In 1935, by using the significant reserves accumulated over many years in the yeast and alcohol industry and by merging with the St. Georg Brewery, he succeeded in acquiring the majority of shares in the Schwechat Brewery for the family company. Single-handedly, with a sophisticated strategy and diplomacy, he conducted the tough negotiations without having the necessary capital at the beginning. The difficult takeover and expansion of the St. Georg Brewery in Addis Ababa followed in 1937.

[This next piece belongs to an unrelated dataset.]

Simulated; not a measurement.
{"formula": "SrCaY2", "space_group": "P4mm", "property": "relaxed structure and formation energy", "method": {"name": "r²SCAN", "program": "dft", "known_error": "On alloys and other crystals with few anions or none in our tests, it missed measured formation enthalpies by 0.05 eV per atom and volumes by 1.5% on average. Its competing phases and elements may have used any of our builds. Put on one zero, their energies agreed within 0.13 meV per atom in nine of ten, but about one magnetic run in fifty ended in another state."}, "notes": ["A learned potential took the relaxation's first steps, and DFT finished it. No distortion of lower symmetry was looked for, except any that an order of spins or orbitals brings, so the crystal may be unstable against one.", "The hull is built from a list of measured and predicted phases of these elements, in the same method. Most of those were relaxed by a learned potential and then loosely by DFT, which in a few left the potential's cell as it was.", "In our tests the cohesive energies of 22 transition metals missed by 0.4 eV per atom on average, and a compound carries its elements' errors in proportion.", "The states at the Fermi level are averaged over about 0.1 eV.", "A label such as Y1 counts that element's sites, in the structure's order.", "Our list of phases has no other structure of this formula, so none was compared.", "r²SCAN can give a metal moments that are too large, or that the real one lacks, and can choose the wrong order."], "structure": {"cell": {"a": 3.858, "c": 10.893}, "sites": [["Sr", "1a", 0, 0, 0], ["Ca", "1b", 0.5, 0.5, 0.2961], ["Y", "1a", 0, 0, 0.5306], ["Y", "1b", 0.5, 0.5, 0.7305]], "relaxed_in": "r²SCAN", "before_relaxation": {"source": "a calculated one from the Alexandria database", "space_group": "P4mm", "cell": {"a": 3.808, "c": 10.763}, "sites": [["Sr", "1a", 0, 0, 0], ["Ca", "1b", 0.5, 0.5, 0.2909], ["Y", "1a", 0, 0, 0.5312], ["Y", "1b", 0.5, 0.5, 0.735]]}}, "values": {"formation_energy_eV_per_atom": 0.1, "energy_above_hull_meV_per_atom": 104, "cohesive_energy_eV_per_atom": 2.93, "band_gap_eV": 0.0, "states_at_fermi_level_per_eV_per_atom": 0.82, "unenhanced_sommerfeld_coefficient_mJ_per_K2_per_mol_of_atoms": 1.93, "density_g_per_cm3": 3.13, "volume_Å3_per_atom": 40.53, "magnetic_order": "ferromagnetic", "kind_of_order_is_decided_in_this_method": true, "net_moment_μB_per_formula_unit": 0.56, "dimensions_of_bonding": 3, "is_polar": true, "nearest_neighbours_Å": {"Y–Y": 3.49, "Ca–Y": 3.74, "Sr–Sr": 3.86}, "neighbours": {"Sr": "4 Sr at 3.86 Å, 4 Y at 4.01 Å and 4 Ca at 4.22 Å [cuboctahedron]", "Ca": "4 Y at 3.74 Å, 4 Ca at 3.86 Å and 4 Sr at 4.22 Å", "Y1": "8 Y (4 at 3.49 and 4 at 3.86 Å) and 4 Ca at 3.74 Å [cuboctahedron]", "Y2": "8 Y (4 at 3.49 and 4 at 3.86 Å) and 4 Sr at 4.01 Å [cuboctahedron]"}, "lowest_mixture_of_other_formulas": [{"formula": "Y", "share_of_atoms": 0.5}, {"formula": "Sr2Ca", "space_group": "P-3m1", "share_of_atoms": 0.375, "formation_energy_eV_per_atom": -0.01, "structure_is_from": "our own calculations"}, {"formula": "Ca", "share_of_atoms": 0.125}], "energy_above_that_mixture_meV_per_atom": 104}, "notes_on_the_results": {"notes": ["The formation energy is relative to fcc Sr (ferromagnetic in r²SCAN, unlike the real metal; the moments lower that metal by about 8 meV per Sr atom), fcc Ca and hcp Y (ferromagnetic in r²SCAN, unlike the real metal; the moments lower that metal by about 40 meV per Y atom)."]}, "run_times": {"relaxation_and_ground_state": ["The learned potential PET-MAD, first guess at the structure, which DFT may not use (4 atoms): 11 s on 4 vCPUs (AMD EPYC).", "r²SCAN single point, 8 runs: from 15 s (4 atoms, 196 k-points, light settings) to 97 s (8 atoms, 98 k-points, spin-polarised, light settings) on 4 vCPUs (Intel Xeon), summing to 5.8 min.", "r²SCAN single point (16 atoms, 81 k-points, spin-polarised, light settings): 42 s on 16 vCPUs (Intel Xeon).", "r²SCAN relaxation (4 atoms, 256 k-points, spin-polarised, 7 steps): 2.6 min on 4 vCPUs (Intel Xeon).", "r²SCAN relaxation, 6 runs (spin-polarised): from 32 s (8 atoms, 128 k-points, 7 steps) to 3.0 min (16 atoms, 98 k-points, 16 steps) on 16 vCPUs, summing to 9.5 min.", "r²SCAN single point, 4 runs (8 atoms, spin-polarised, light settings): from 53 s (100 k-points) to 6.5 min (128 k-points) on 4 vCPUs (Intel Xeon), summing to 13 min.", "r²SCAN single point with band energies (4 atoms, 1,296 k-points, bands at 149 k-points, spin-polarised): 17 s on 16 vCPUs (AMD EPYC).", "Together these used 4.2 vCPU-hours."]}}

As President of the Board of Directors, he took care of the direct management of the Schwechat Brewery, and soon after joining, he personally took over its management as President-General Director. All that and his obviously anti-Nazi sentiments resulted in the Gestapo imprisoning him twice (first for one and then for nine weeks). When Gauleiter (head of a Nazi administrative district) Bürckel then gave him the choice of “Dachau or withdraw”, he compulsorily sold his personally owned shares which he held in the Schwechat Brewery and was forced to resign from all his offices after the introduction of the German shareholder law. Schwechat in the times of the NSDAP (National Socialist German Workers`Party).

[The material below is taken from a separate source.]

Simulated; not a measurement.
{"formula": "CuSeO4", "space_group": "C2/c", "property": "refractive index and optical absorption", "method": {"name": "r²SCAN by independent particles, moved to HSE06's gap, without excitons, local fields, phonons or spin–orbit coupling", "program": "dft", "known_error": "We have no test on magnets, and in our tests on 54 other crystals with direct gaps over 1.2 eV, it missed the refractive index measured below the gap by 3% on average."}, "notes": ["The onsets share the error of HSE06's gap. In our tests on nine magnetic oxides of copper, HSE06's gap was always wider than the measured one, by 1.4 eV on average.", "Coordinates of k are in the reciprocal axes of the conventional cell.", "The remaining notes are on the crystal's structure and ground state.", "r²SCAN binds monovalent Cu in oxides too weakly against divalent Cu and the metal, by about 0.1 eV for each Cu atom in our test against measurement. So it makes Cu₂O unstable against CuO and Cu, though the real one is stable.", "r²SCAN can choose the wrong magnetic order, or give one to a crystal that really has none."], "caution": "Some of these results are doubtful; see the notes after them.", "structure": {"cell": {"a": 7.896, "b": 5.691, "c": 7.679, "beta": 96.35}, "sites": [["Cu", "4c", 0.25, 0.25, 0], ["Se", "4e", 0, 0.0754, 0.25], ["O", "8f", 0.0242, 0.2397, 0.0768], ["O", "8f", 0.1766, 0.0816, 0.787]], "relaxed_in": "r²SCAN", "starting_structure": "a calculated one from the Alexandria database"}, "values": {"refractive_index_at_long_wavelengths": 1.75, "electronic_permittivity": 3.05, "refractive_index_at_589_nm": 1.78, "refractive_index_at_589_nm_by_polarisation": {"along b": 1.7, "at 41° from c": 1.79, "at 35° from a": 1.84}, "birefringence_at_long_wavelengths": 0.124, "birefringence_at_589_nm": 0.133, "abbe_number": 36, "onset_of_direct_absorption_at_1_per_μm_eV": 4.6, "onset_above_band_gap_eV": 0.7, "onset_of_direct_absorption_at_10_per_μm_eV": 4.76, "direct_absorption_at_589_nm_per_μm": 0, "efficiency_of_an_ideal_solar_cell_0.5_μm_thick_by_direct_absorption_percent": 0.0}, "ground_state": {"method": "r²SCAN", "program": "dft", "energy_above_hull_meV_per_atom": 7, "magnetic_order": "ferromagnetic"}, "notes_on_the_results": {"notes": ["Every transition is moved up by 2.36 eV, which makes the least direct gap 4.50 eV, as in HSE06. The band gap in HSE06 is 3.89 eV, and without a phonon or the flip of a spin nothing is absorbed between the two.", "The transition across r²SCAN's least direct gap, at the zone-boundary point k = (1, 0, 0), is forbidden or nearly so: its Kane energy 2|p|²/m is under 0.01 eV. The first transition at that point whose mean Kane energy is 1 eV or more lies 1.36 eV higher.", "The polarisations' onsets lie close together: their spread, from where one reaches 1 per μm to where all do, is 0.04 eV.", "Up to 12 eV, the mean ε₂, smoothed by 0.1 eV, has peaks of 1.3 at 4.9 eV, 2.3 at 6.1 eV, 2.1 at 8.3 eV and 3.4 at 10.7 eV.", "The shift exceeds the gap that it corrects, so the strength of the absorption near the edge is uncertain. Where that absorption is strong, the index is uncertain too, even at long wavelengths. In a magnet one shift for all transitions is crude, and those within an ion's own shell, which colour many such crystals, are missing. Local fields, which are strong in a molecule or a molecular ion, would lower the index most along its bonds, and can halve the birefringence.", "The remaining notes are on the crystal's structure and ground state.", "The crystal lies 7 meV per atom above another structure of this formula, one from the Materials Project in space group Pnma.", "Without a U, the gap in r²SCAN of a compound with moments on an open d shell can be several times too narrow."]}, "run_times": {"this_property": ["HSE06 single point with band energies (12 atoms, 48 k-points, bands at 5 k-points, spin-polarised): 30 s on 16 vCPUs (AMD EPYC).", "r²SCAN single point with independent-particle optics (12 atoms, 256 k-points, 97 bands, k·p interpolation between the k-points, spin-polarised): 48 s on 16 vCPUs (AMD EPYC).", "r²SCAN single point with independent-particle optics (12 atoms, 256 k-points, 1 k-point for the optics, 18 empty bands, spin-polarised): 29 s on 16 vCPUs (AMD EPYC).", "Together these used 29 vCPU-minutes."]}}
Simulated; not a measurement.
{"material": "amorphous Si₉₃Ba₇ oxynitride with 40% N", "nominal_atomic_percent": {"Ba": 2.68, "N": 24.66, "O": 37.0, "Si": 35.65}, "how_its_cells_were_made": "The learned potential PET-MAD-S 1.6 cooled 6 melts of about 100 atoms (starting temperature 3900 to 4200 K) at 85 to 93 K/ps, with its pressure corrected to DFT's, to 45% of their starting temperature, and then to 300 K in a few ps. VASP, in r²SCAN+rVV10 without spin, then relaxed each glass's atoms and volume at 0 K. Springs kept the hot anions from pairing. So fast a quench leaves more disorder than a real glass has, and the composition may really crystallise or unmix.", "cell": "Number 1 of 6. One cell's values scatter about the glass's.", "atoms_in_the_cell": {"Ba": 3, "N": 24, "O": 37, "Si": 35}, "structure": {"method": "A learned potential's quench, last relaxed in r²SCAN+rVV10 by our DFT code.", "cubic_cell_side_angstrom": 10.896, "positions_angstrom": {"Ba": [[4.13, 7.9, 4.17], [4.04, 1.22, 2.36], [0.01, 7.94, 8.03]], "N": [[10.35, 1.99, 3.04], [6.59, 4.74, 8.37], [0.68, 1.96, 5.47], [1.97, 3.57, 6.79], [2.9, 9.99, 1.01], [8.13, 0.83, 5.7], [1.74, 2.65, 1.18], [4.76, 7.84, 0.14], [7.36, 9.58, 4.03], [0.23, 0.23, 1.02], [8.04, 3.21, 4.15], [5.76, 1.8, 8.74], [8.9, 4.73, 9.74], [2.08, 6.2, 8.06], [10.2, 10.23, 4.45], [4.83, 6.96, 8.5], [9.22, 8.18, 2.48], [3.51, 8.47, 6.79], [5.62, 9.43, 8.82], [8.31, 2.53, 8.08], [5.4, 10.65, 6.7], [10.2, 4.29, 7.19], [1.52, 0.52, 3.1], [0.72, 8.72, 2.31]], "O": [[6.78, 3.24, 10.84], [6.02, 0.85, 0.35], [7.37, 5.51, 1.01], [1.81, 1.04, 7.81], [8.96, 3.49, 1.39], [0.55, 4.77, 4.91], [10.14, 0.61, 7.32], [7.94, 6.14, 5.42], [10.84, 7.4, 4.55], [0.14, 10.62, 9.37], [4.19, 10.29, 4.24], [7.79, 1.33, 2.23], [2.63, 8.41, 9.48], [5.75, 1.43, 4.46], [2.13, 3.74, 9.46], [7.29, 9.72, 1.3], [6.23, 7.97, 6.39], [4.15, 2.7, 0.02], [2.59, 5.06, 0.65], [2.69, 7.26, 1.06], [6.52, 7.59, 2.46], [6.43, 2.98, 6.29], [8.7, 0.45, 10.75], [6.62, 5.22, 3.53], [9.95, 8.94, 10.81], [7.11, 7.04, 9.81], [3.48, 1.45, 5.74], [4.77, 5.79, 1.96], [9.39, 5.4, 3.45], [7.72, 10.85, 8.19], [8.73, 8.81, 6.17], [4.1, 4.35, 7.93], [10.67, 2.39, 9.2], [8.43, 6.83, 7.75], [4.73, 5.21, 10.35], [0.12, 6.7, 0.54], [1.09, 5.83, 2.75]], "Si": [[5.63, 2.2, 10.39], [2.46, 4.56, 8.05], [6.72, 3.07, 7.89], [8.04, 4.97, 4.27], [6.09, 0.11, 8.23], [1.47, 6.15, 1.25], [3.2, 7.46, 8.12], [5.05, 5.33, 8.74], [8.05, 4.22, 0.28], [10.87, 5.86, 3.95], [10.37, 8.09, 1.23], [5.72, 7.93, 9.62], [8.6, 1.02, 7.33], [1.46, 10.2, 1.84], [8.51, 10.13, 5.06], [0.2, 0.89, 4.2], [2.12, 1.92, 6.44], [0.41, 3.69, 6.11], [4.1, 6.25, 0.55], [7.78, 7.47, 6.35], [9.63, 3.54, 8.53], [10.47, 8.74, 3.61], [10.14, 10.58, 10.72], [5.08, 8.99, 7.15], [0.69, 1.63, 1.9], [4.7, 0.44, 5.33], [6.38, 6.02, 2.17], [8.8, 2.54, 2.72], [7.61, 8.81, 2.63], [0.32, 1.05, 8.45], [2.61, 3.4, 0.04], [7.81, 5.84, 8.91], [3.25, 8.68, 0.08], [7.48, 0.38, 0.95], [7.1, 2.09, 5.1]]}}, "density": {"method": "The volume that VASP's r²SCAN+rVV10 gave after the learned potential's quench.", "known_error": "It was 4% from the measured density (root mean square) in 45 oxide glasses and dense films.", "g_per_cm3": 2.98}, "thermal_conductivity": {"method": "Calculated by the harmonic theory of Allen and Feldman, in r²SCAN+rVV10 without spin, by our plane-wave PAW DFT code. That relaxed the cell's atoms again at its volume, to 0.003 eV/Å, and found its force constants by perturbation theory, at 500 eV and Γ. They were interpolated to 4×4×4 wavevectors, with the long-ranged forces of the Born charges. A mode's diffusivity sums its couplings to the others by the heat flux, and we gave that sum's delta function a Gaussian's standard deviation of 1.6 meV, which is four spacings of the lower half of the modes. The modes have Bose–Einstein statistics, and the structure is frozen at every temperature. Anharmonicity, the long free paths of sound waves, any electrons' heat and a film's interfaces are left out.", "known_error": "It usually reads low, and it failed its check on films. For about 55 bulk oxide glasses at room temperature, it gave a median 0.8 of the measured value, and 0.65 to 1.1 for eight in ten. About a quarter of those were measured as diffusivities, which we multiplied by our own heat capacities. For 19 oxide and nitride films the median was 0.8 too, but that range was 0.5 to 1.6, and it predicted the changes between one laboratory's films no better than assuming none. In–Zn and In–Ga–Zn oxides read 0.45 to 0.75, and no oxide of Hf or Zr could be checked. Other temperatures are nearly unchecked, and the cold values can be much lower still, as Si₃N₄'s was at 100 K.", "at_300_k_w_per_m_k": 0.962, "along_x_y_and_z_at_300_k_w_per_m_k": [0.881, 1.1, 0.906], "by_temperature_w_per_m_k": {"100 K": 0.403, "150 K": 0.61, "200 K": 0.763, "250 K": 0.877, "300 K": 0.962, "400 K": 1.08, "500 K": 1.15, "600 K": 1.2}}, "dielectric_response": {"method": "Perturbation theory in r²SCAN+rVV10 by our DFT code, on a shifted 2×2×2 mesh, with the ions' part from the harmonic modes at Γ. One soft mode can dominate that part in a cell.", "known_error": "These weren't themselves checked against measurements. In 356 oxide cells both constants were a median 2% above those of a method in VASP, whose static constant erred by about 25% against measured oxides. That one was 1.6 to 1.8 times too high for five of nine films with much La or Zr, and only 0.4 to 0.6 of the four highest measured constants, those of Nb₂O₅, SrTa₂O₆, LaLuO₃ and a bismuth borate.", "electronic_dielectric_constant": 2.96, "static_dielectric_constant": 7.79, "mean_born_charges_e": {"Ba": 2.69, "N": -2.16, "O": -1.84, "Si": 3.19}}, "run_times": ["r²SCAN+rVV10 relaxation, perturbation theory with a field and Allen–Feldman sums in our DFT code (99 atoms): 432 s on 16 vCPUs (AMD EPYC)."]}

Only a few days after his release from prison, he left Vienna and moved to Werder near Potsdam. Since he was convinced that the National Socialist regime was “unquestionably and excessively organized”, he returned to Vienna after Baldur von Schirach’s appointment as Gauleiter and lived there without attracting attention until the end of the war. However, when the Russian occupying power reached Mödling on April 1, 1945, he left Vienna via Vorarlberg for Switzerland, from where he flew to Brazil in 1946. There he worked as a cattle breeder, operated rubber plantations and established a brewery in the state of São Paulo, which with 1.5 – 2 million hectolitres was considerably larger than any Austrian brewery. In 1959 it could be sold to Schwechat at a considerable profit.

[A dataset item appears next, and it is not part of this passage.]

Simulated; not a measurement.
{"formula": "Ca2P2S6", "space_group": "C2/m", "property": "relaxed structure and formation energy", "method": {"name": "r²SCAN+rVV10", "program": "dft", "known_error": "On layered crystals in our tests, it missed measured formation enthalpies by 0.08 eV per atom and volumes by 1.9% on average. Its competing phases and elements may have used any of our builds. Put on one zero, their energies agreed within 0.13 meV per atom in nine of ten, but about one magnetic run in fifty ended in another state."}, "notes": ["A learned potential took the relaxation's first steps, and DFT finished it. No distortion of lower symmetry was looked for, except any that an order of spins or orbitals brings, so the crystal may be unstable against one.", "The hull is built from a list of measured and predicted phases of these elements, in the same method. Most of those were relaxed by a learned potential and then loosely by DFT, which in a few left the potential's cell as it was.", "A label such as S1 counts that element's sites, in the structure's order.", "The formation energy is relative to fcc Ca, black P (measured enthalpies usually start from red P or else from white P, which lies higher) and orthorhombic S₈.", "The gap in r²SCAN+rVV10 is typically 20 to 30% too narrow, by our tests."], "values": {"formation_energy_eV_per_atom": -1.186, "energy_above_hull_meV_per_atom": 78, "cohesive_energy_eV_per_atom": 4.18, "band_gap_eV": 2.9, "gap_is_direct": false, "least_direct_gap_eV": 2.93, "density_g_per_cm3": 2.29, "volume_Å3_per_atom": 24.22, "magnetic_order": "none", "dimensions_of_bonding": 2, "is_polar": false, "nearest_neighbours_Å": {"P–S": 2.03, "Ca–S": 2.83}, "neighbours": {"Ca": "6 S (2 at 2.83, 2 at 2.84 and 2 at 2.85 Å) [CaS₆ octahedron, angles 86 to 97°]", "P": "3 S at 2.03 Å and 1 P at 2.22 Å", "S1": "1 P at 2.03 Å and 2 Ca at 2.83 Å", "S2": "1 P at 2.03 Å and 2 Ca at 2.84 and 2.85 Å"}, "shortest_distances_of_other_pairs_Å": {"Ca–Ca": 3.76}, "lowest_mixture_of_other_formulas": [{"formula": "CaS", "space_group": "Fm-3m", "share_of_atoms": 0.4, "formation_energy_eV_per_atom": -2.485, "structure_is_from": "the Materials Project"}, {"formula": "P4S9", "space_group": "P2_1/c", "share_of_atoms": 0.325, "formation_energy_eV_per_atom": -0.213, "structure_is_from": "the Materials Project"}, {"formula": "P4S7", "space_group": "P2_1/c", "share_of_atoms": 0.275, "formation_energy_eV_per_atom": -0.223, "structure_is_from": "the Materials Project"}], "energy_above_that_mixture_meV_per_atom": -61}, "structure": {"cell": {"a": 6.519, "b": 11.297, "c": 6.905, "beta": 107.71}, "sites": [["Ca", "4g", 0, 0.1672, 0], ["P", "4i", 0.4458, 0, 0.8314], ["S", "4i", 0.2813, 0, 0.2529], ["S", "8j", 0.2317, 0.3505, 0.2567]], "relaxed_in": "r²SCAN+rVV10", "before_relaxation": {"source": "a calculated one from the Open Quantum Materials Database", "space_group": "C2/m", "cell": {"a": 6.558, "b": 11.357, "c": 7.14, "beta": 107.61}, "sites": [["Ca", "4g", 0, 0.167, 0], ["P", "4i", 0.4461, 0, 0.8364], ["S", "4i", 0.2822, 0, 0.247], ["S", "8j", 0.2314, 0.3506, 0.2495]]}}, "notes_on_the_results": {"notes": ["Through its 6 S, Ca shares edges with 3 Ca, and corners with 6 P. Through its 3 S, P shares corners with 6 Ca.", "The strongest bonds, judged by their lengths, form layers, and the shortest contact between those is S–S at 3.72 Å.", "The crystal lies 78 meV per atom above another structure of this formula, one from the Materials Project in space group P2_1/c. That structure has a formation energy of −1.264 eV per atom and 21.7 Å³ per atom, and is listed with 20 atoms in its primitive cell. On its own mesh of k-points, that structure's gap is 3.5 eV in r²SCAN+rVV10. The Materials Project or the COD lists a sample in that space group.", "No moments survive from a start with parallel spins.", "The band gap is indirect, from a point near k = (0.33, 1, −0.05) to a point near k = (0.66, 0, −0.41). The least direct gap lies at a point near k = (0.67, 0, −0.46). Here k is in the reciprocal axes of the conventional cell."]}, "run_times": {"relaxation_and_ground_state": ["The learned potential PET-MAD, first guess at the structure, which DFT may not use (10 atoms): 14 s on 4 vCPUs (AMD EPYC).", "r²SCAN+rVV10 single point (10 atoms, 36 k-points, spin-polarised): 13 s on 4 vCPUs (AMD EPYC).", "r²SCAN+rVV10 relaxation, 2 runs (10 atoms): 7 s (180 k-points, 2 steps) and 8 s (36 k-points, 8 steps) on 16 vCPUs (AMD EPYC).", "r²SCAN+rVV10 single point with band energies, 2 runs (10 atoms, 36 k-points): 8 s (bands at 77 k-points) and 8 s (bands at 57 k-points) on 16 vCPUs (AMD EPYC).", "r²SCAN+rVV10 single point with band energies (10 atoms, 36 k-points, bands at 10 k-points): 8 s on 4 vCPUs (AMD EPYC).", "Together these used 11 vCPU-minutes."]}}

When he returned to Vienna in 1948, he took over the management of the families yeast and spirit businesses in close consultation with his cousin Manfred I, while the latter took care of the brewing interests of the group as chairman of the board of Schwechat. Again, George III became Chairman of the associations of the alcohol and yeast industry and founded the “Groupement d´Études des Industries Européennes de Fermentation”, an association of the largest European yeast factories, whose presidency he held for ten years. As chairman of the supervisory board of the Schwechat brewery, however, he was no longer interested in the details of its management. When he retired from active business life, he was named honorary president of all associations.
In 1959, at the age of 55, he wanted to develop spiritually again and decided to study once more. He enrolled in mathematics at the Philosophical Faculty in Vienna, which did not catch his attention too much. So, after just one semester, he started majoring in philosophy. Eight years later, on April 28, 1969, at the age of 64, he awarded a PhD under the auspices of the then Federal President Franz Jonas, who, like him, was born in Floridsdorf. After receiving his doctorate, he decided to retire and to transfer all his agendas to his son Georg IV J. E.. For the sake of his third wife, he moved to Ticino. However, he could not continue his theological studies, which he had also started in 1969, as he had to spend 6 months a year in Switzerland, which was legally binding.